EXERCISE – The entries below contain a line with "Within HSE06-D3(BJ)//r2SCAN+rVV10, the" and a line with "Within rev-vdW-DF2, Pt". Quote exactly those two lines and all lines between them.

DATA FOR REVIEW –

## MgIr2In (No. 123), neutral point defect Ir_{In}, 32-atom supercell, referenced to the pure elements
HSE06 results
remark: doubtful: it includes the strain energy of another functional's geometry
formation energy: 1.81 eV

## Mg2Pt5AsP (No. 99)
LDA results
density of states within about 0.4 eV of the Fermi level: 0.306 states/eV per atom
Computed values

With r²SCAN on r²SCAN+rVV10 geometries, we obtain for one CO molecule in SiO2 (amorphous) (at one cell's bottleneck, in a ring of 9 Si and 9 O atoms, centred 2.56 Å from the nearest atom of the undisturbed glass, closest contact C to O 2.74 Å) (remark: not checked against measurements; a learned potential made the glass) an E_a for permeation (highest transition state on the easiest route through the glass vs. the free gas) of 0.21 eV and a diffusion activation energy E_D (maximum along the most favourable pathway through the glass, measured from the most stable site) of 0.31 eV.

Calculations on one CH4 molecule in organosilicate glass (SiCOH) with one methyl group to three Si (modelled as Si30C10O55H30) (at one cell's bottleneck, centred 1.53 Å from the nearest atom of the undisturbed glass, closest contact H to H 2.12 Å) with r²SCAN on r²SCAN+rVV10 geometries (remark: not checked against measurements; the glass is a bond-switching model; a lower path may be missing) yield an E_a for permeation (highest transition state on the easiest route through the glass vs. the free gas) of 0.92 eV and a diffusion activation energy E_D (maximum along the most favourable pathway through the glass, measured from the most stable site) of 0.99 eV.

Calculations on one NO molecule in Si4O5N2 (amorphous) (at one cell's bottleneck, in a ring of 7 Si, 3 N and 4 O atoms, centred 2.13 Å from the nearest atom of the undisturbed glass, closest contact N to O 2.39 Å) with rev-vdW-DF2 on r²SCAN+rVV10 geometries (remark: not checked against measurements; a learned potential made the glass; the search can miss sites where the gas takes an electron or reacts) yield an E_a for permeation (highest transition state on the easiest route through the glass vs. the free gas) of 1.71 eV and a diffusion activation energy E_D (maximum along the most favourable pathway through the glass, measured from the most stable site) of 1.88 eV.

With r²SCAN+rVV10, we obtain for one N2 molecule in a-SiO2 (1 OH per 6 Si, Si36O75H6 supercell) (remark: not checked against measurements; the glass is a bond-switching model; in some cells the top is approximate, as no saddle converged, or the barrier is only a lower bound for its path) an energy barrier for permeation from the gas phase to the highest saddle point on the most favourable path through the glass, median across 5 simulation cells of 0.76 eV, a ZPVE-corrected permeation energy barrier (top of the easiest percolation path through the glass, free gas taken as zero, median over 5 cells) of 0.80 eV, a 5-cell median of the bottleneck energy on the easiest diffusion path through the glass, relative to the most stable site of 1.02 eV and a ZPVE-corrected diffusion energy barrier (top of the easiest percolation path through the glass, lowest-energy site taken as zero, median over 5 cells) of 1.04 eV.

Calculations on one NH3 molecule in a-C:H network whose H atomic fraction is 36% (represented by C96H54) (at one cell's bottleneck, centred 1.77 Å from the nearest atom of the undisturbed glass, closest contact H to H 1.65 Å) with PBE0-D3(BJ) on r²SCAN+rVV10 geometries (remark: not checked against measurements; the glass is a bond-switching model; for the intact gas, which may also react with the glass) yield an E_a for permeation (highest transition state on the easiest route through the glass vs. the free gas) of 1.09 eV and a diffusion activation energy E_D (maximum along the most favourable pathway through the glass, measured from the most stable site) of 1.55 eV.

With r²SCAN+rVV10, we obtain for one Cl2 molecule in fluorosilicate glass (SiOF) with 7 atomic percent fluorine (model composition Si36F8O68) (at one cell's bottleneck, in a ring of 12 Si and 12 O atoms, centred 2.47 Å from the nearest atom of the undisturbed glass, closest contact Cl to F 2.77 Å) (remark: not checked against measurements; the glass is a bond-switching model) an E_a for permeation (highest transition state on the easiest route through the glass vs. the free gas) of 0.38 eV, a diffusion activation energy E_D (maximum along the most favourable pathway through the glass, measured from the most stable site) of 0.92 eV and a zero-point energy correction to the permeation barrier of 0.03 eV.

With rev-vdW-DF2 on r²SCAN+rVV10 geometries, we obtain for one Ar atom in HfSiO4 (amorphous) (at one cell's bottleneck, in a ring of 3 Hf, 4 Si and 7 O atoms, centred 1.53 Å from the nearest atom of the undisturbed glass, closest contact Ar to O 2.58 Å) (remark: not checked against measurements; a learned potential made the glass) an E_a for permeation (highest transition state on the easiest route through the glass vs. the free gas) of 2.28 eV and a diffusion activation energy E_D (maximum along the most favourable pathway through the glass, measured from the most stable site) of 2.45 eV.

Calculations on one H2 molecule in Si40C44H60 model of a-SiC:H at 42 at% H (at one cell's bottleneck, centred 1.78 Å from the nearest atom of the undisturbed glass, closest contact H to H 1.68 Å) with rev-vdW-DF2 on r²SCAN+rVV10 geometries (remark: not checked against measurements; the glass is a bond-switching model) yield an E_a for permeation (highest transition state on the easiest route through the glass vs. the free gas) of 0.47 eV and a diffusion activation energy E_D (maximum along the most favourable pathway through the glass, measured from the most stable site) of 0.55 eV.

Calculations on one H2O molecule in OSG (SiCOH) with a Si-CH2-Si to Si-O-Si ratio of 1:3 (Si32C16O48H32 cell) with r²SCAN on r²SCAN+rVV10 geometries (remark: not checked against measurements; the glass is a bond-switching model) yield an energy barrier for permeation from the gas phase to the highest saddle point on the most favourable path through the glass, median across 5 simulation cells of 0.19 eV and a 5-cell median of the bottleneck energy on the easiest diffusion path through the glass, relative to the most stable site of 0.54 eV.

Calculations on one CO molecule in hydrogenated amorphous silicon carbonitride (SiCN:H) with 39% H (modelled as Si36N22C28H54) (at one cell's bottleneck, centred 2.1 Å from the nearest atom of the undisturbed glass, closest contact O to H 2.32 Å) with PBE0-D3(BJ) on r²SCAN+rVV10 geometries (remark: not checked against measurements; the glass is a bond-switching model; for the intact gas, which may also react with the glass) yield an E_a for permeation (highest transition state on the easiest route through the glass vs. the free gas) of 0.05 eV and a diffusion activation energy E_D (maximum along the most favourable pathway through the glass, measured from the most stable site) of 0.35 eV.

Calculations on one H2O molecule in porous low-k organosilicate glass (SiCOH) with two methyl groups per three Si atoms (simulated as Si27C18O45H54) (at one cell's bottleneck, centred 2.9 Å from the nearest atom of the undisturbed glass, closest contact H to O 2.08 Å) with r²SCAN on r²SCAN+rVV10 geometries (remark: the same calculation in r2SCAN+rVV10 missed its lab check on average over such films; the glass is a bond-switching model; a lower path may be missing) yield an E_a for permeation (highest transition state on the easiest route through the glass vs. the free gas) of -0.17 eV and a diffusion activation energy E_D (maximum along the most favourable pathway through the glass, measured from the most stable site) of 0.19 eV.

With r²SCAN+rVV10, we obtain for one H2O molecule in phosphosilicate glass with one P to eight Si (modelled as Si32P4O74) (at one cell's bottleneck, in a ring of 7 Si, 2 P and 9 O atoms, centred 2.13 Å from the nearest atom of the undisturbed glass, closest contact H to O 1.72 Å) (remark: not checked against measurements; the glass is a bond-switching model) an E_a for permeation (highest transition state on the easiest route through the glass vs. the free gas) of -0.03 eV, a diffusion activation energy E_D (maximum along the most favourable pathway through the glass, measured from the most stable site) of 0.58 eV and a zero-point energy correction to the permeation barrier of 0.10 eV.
---
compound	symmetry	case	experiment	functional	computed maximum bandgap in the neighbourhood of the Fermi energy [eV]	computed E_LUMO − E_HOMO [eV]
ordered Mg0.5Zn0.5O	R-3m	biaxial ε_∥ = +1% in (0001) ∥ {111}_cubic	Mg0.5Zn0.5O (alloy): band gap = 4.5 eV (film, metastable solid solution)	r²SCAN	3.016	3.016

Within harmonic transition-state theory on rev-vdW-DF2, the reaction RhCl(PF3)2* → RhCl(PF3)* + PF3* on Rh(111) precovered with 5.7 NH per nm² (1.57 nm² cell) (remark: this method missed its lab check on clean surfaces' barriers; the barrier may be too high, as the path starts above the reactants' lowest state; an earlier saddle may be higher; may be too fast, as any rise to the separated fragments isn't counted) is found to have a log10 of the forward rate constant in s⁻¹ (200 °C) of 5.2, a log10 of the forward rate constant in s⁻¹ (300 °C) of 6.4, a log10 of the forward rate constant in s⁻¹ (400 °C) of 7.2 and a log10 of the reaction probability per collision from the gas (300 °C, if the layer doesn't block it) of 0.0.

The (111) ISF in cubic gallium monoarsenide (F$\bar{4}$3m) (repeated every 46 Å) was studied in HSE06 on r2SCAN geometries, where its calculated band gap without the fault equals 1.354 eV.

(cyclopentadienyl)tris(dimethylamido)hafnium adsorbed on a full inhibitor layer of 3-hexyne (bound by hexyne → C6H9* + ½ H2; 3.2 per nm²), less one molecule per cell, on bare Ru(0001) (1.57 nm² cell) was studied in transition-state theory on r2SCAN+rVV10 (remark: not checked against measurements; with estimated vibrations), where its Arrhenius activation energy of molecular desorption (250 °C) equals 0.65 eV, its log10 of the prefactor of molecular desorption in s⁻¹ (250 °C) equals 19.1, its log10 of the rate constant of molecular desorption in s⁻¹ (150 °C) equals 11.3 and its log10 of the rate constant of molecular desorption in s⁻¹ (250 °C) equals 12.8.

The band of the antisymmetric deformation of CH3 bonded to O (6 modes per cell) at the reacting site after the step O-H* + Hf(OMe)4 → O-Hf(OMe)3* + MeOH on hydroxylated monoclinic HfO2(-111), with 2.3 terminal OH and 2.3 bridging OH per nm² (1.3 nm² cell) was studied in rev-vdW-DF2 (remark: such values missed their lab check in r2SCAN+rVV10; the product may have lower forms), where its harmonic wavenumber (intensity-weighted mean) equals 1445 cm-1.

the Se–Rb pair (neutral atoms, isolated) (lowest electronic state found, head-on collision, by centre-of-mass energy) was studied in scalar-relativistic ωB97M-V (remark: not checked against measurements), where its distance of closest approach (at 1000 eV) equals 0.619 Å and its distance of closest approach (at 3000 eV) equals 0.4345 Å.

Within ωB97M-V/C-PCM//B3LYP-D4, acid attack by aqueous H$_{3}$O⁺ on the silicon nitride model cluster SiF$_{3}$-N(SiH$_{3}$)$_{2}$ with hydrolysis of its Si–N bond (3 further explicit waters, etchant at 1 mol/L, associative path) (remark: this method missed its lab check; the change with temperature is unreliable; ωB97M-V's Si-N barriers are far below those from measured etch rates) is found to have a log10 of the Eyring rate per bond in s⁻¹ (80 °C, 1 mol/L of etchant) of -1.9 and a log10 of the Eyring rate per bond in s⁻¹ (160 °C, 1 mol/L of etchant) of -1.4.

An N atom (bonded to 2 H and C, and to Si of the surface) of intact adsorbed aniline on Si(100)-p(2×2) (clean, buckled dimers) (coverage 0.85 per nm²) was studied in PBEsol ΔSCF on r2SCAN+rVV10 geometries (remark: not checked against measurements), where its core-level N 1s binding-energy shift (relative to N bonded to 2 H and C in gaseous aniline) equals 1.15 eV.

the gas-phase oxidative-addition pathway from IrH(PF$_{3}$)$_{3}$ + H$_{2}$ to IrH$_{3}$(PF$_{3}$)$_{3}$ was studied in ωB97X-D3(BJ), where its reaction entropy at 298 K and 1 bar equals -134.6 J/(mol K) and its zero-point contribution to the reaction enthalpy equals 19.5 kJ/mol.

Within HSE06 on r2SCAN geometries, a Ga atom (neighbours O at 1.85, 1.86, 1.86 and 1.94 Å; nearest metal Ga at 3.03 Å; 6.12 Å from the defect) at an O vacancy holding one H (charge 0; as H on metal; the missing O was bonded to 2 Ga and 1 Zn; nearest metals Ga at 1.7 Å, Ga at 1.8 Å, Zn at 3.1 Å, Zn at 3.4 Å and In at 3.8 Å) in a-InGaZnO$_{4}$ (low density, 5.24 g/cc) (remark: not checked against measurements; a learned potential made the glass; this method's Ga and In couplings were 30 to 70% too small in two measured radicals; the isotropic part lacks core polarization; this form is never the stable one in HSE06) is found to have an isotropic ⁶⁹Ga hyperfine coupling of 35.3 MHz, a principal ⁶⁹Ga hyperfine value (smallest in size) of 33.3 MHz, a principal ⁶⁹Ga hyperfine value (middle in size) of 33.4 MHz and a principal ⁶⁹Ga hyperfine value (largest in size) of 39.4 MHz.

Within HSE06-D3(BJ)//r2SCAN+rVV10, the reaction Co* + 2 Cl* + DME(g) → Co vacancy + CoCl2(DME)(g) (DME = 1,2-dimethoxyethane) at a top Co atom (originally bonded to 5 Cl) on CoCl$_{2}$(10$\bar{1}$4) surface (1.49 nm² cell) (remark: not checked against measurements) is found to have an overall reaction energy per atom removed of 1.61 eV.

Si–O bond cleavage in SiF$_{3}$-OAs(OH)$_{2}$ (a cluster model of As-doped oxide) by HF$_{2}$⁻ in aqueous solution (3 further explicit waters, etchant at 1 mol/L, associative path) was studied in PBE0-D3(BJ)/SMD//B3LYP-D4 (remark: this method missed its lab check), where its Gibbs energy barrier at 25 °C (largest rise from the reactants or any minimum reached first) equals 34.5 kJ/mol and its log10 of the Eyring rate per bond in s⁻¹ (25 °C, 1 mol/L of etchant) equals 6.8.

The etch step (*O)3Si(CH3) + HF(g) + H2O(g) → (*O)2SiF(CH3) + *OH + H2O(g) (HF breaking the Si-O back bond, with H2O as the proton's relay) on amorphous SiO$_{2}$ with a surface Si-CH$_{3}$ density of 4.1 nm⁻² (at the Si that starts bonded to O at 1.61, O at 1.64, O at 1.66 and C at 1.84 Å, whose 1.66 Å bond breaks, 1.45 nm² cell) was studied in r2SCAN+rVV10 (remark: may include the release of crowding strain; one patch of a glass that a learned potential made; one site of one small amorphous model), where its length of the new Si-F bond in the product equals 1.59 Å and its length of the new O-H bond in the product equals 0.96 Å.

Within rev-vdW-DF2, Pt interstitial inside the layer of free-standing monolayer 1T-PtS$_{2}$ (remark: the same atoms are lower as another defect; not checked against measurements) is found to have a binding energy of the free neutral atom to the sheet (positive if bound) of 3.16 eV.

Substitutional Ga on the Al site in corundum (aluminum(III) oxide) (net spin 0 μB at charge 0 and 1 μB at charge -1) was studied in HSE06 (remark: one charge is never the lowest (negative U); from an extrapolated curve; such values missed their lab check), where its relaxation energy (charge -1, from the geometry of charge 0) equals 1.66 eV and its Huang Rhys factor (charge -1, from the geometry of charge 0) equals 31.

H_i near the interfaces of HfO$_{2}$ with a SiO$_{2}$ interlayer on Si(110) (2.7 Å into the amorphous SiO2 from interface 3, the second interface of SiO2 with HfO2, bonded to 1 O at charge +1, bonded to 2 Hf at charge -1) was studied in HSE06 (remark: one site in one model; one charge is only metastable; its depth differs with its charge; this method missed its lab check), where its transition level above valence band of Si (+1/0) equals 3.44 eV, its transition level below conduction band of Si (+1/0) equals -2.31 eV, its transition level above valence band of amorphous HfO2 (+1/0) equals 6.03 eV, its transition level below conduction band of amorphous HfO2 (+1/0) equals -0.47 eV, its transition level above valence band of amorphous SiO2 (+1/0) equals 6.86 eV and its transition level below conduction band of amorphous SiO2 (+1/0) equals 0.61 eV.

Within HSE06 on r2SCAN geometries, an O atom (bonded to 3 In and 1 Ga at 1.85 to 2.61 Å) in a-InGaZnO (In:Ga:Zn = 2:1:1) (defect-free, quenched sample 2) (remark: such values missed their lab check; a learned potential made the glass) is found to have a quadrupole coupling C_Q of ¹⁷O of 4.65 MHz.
---
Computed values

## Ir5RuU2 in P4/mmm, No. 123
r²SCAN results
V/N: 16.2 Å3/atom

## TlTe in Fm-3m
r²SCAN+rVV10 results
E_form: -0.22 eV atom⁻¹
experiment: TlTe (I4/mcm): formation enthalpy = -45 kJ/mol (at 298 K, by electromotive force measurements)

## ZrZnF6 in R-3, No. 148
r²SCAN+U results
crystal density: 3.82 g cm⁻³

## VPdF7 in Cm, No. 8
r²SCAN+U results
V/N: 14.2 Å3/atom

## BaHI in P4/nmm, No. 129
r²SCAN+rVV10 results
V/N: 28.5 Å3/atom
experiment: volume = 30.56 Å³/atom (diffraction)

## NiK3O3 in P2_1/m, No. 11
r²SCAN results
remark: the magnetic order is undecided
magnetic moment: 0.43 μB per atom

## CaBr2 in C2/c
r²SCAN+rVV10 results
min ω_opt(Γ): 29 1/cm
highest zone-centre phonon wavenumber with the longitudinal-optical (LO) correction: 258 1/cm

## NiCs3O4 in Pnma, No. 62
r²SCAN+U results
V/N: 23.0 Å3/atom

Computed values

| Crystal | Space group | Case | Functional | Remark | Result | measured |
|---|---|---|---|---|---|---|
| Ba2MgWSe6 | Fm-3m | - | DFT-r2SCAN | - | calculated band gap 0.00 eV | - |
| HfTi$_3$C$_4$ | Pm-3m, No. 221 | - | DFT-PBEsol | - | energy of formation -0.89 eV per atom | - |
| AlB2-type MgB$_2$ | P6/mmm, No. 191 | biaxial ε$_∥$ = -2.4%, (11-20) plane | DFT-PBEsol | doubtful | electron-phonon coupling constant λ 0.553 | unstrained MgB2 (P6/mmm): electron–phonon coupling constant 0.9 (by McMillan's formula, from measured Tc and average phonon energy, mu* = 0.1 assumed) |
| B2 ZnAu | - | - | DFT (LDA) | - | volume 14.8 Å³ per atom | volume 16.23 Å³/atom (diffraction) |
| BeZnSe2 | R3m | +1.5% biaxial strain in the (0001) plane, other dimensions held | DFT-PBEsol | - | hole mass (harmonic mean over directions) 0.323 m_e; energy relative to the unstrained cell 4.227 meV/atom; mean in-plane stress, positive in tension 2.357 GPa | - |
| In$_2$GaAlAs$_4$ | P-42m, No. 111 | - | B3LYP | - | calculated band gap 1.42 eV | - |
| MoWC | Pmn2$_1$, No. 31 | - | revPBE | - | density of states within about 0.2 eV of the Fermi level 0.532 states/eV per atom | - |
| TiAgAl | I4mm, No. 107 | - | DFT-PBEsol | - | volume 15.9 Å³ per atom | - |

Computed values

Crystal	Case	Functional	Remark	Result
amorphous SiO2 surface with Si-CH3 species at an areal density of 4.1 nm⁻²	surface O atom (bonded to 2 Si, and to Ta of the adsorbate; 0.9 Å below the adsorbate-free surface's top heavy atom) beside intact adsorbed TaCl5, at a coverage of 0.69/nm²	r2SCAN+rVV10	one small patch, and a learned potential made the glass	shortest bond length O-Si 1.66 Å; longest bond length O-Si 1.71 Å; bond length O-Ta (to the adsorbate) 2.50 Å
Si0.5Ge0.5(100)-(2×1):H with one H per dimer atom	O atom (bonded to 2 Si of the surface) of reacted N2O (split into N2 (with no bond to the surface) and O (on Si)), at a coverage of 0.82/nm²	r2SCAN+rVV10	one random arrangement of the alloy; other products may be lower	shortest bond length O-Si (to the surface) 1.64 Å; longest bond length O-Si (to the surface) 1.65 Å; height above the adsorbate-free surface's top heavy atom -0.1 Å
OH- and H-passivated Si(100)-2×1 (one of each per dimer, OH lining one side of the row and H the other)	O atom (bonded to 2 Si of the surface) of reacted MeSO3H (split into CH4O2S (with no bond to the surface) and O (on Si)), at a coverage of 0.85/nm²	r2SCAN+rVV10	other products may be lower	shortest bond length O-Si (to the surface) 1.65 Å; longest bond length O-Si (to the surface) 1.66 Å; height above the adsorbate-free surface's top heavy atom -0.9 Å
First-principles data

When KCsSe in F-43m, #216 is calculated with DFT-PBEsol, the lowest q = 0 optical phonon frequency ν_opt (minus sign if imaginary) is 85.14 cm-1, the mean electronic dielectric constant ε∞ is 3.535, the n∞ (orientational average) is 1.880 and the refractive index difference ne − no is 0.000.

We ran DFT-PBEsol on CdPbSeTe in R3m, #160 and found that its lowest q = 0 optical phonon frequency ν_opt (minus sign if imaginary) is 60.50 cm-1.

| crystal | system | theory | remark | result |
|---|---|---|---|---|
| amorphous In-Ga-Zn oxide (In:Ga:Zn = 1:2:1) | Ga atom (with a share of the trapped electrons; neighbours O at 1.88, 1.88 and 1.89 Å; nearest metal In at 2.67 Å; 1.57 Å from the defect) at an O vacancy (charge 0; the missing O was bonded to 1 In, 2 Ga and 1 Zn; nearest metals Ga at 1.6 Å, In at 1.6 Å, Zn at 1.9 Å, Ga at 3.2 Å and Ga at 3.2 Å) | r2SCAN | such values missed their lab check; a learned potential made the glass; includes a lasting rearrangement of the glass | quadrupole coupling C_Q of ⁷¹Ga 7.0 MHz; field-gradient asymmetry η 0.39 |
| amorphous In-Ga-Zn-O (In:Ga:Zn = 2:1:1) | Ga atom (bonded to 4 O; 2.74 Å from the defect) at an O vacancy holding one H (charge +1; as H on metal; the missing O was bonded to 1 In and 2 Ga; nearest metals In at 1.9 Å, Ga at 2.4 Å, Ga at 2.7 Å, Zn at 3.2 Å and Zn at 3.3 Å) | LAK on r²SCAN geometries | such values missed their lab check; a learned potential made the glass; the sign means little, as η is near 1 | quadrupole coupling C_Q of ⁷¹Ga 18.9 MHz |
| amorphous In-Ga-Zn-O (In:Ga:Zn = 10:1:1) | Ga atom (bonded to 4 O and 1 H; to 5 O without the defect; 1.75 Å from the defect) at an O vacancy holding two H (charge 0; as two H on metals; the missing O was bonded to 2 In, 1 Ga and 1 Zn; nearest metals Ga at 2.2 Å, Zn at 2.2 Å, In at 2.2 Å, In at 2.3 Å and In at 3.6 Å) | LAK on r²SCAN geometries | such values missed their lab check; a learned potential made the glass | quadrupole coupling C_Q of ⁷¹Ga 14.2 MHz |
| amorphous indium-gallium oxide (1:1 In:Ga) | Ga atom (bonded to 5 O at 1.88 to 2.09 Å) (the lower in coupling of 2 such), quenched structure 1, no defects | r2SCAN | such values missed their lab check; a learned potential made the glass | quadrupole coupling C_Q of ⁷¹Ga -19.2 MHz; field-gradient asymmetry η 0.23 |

TASK RESULT –
Within HSE06-D3(BJ)//r2SCAN+rVV10, the reaction Co* + 2 Cl* + DME(g) → Co vacancy + CoCl2(DME)(g) (DME = 1,2-dimethoxyethane) at a top Co atom (originally bonded to 5 Cl) on CoCl$_{2}$(10$\bar{1}$4) surface (1.49 nm² cell) (remark: not checked against measurements) is found to have an overall reaction energy per atom removed of 1.61 eV.

Si–O bond cleavage in SiF$_{3}$-OAs(OH)$_{2}$ (a cluster model of As-doped oxide) by HF$_{2}$⁻ in aqueous solution (3 further explicit waters, etchant at 1 mol/L, associative path) was studied in PBE0-D3(BJ)/SMD//B3LYP-D4 (remark: this method missed its lab check), where its Gibbs energy barrier at 25 °C (largest rise from the reactants or any minimum reached first) equals 34.5 kJ/mol and its log10 of the Eyring rate per bond in s⁻¹ (25 °C, 1 mol/L of etchant) equals 6.8.

The etch step (*O)3Si(CH3) + HF(g) + H2O(g) → (*O)2SiF(CH3) + *OH + H2O(g) (HF breaking the Si-O back bond, with H2O as the proton's relay) on amorphous SiO$_{2}$ with a surface Si-CH$_{3}$ density of 4.1 nm⁻² (at the Si that starts bonded to O at 1.61, O at 1.64, O at 1.66 and C at 1.84 Å, whose 1.66 Å bond breaks, 1.45 nm² cell) was studied in r2SCAN+rVV10 (remark: may include the release of crowding strain; one patch of a glass that a learned potential made; one site of one small amorphous model), where its length of the new Si-F bond in the product equals 1.59 Å and its length of the new O-H bond in the product equals 0.96 Å.

Within rev-vdW-DF2, Pt interstitial inside the layer of free-standing monolayer 1T-PtS$_{2}$ (remark: the same atoms are lower as another defect; not checked against measurements) is found to have a binding energy of the free neutral atom to the sheet (positive if bound) of 3.16 eV.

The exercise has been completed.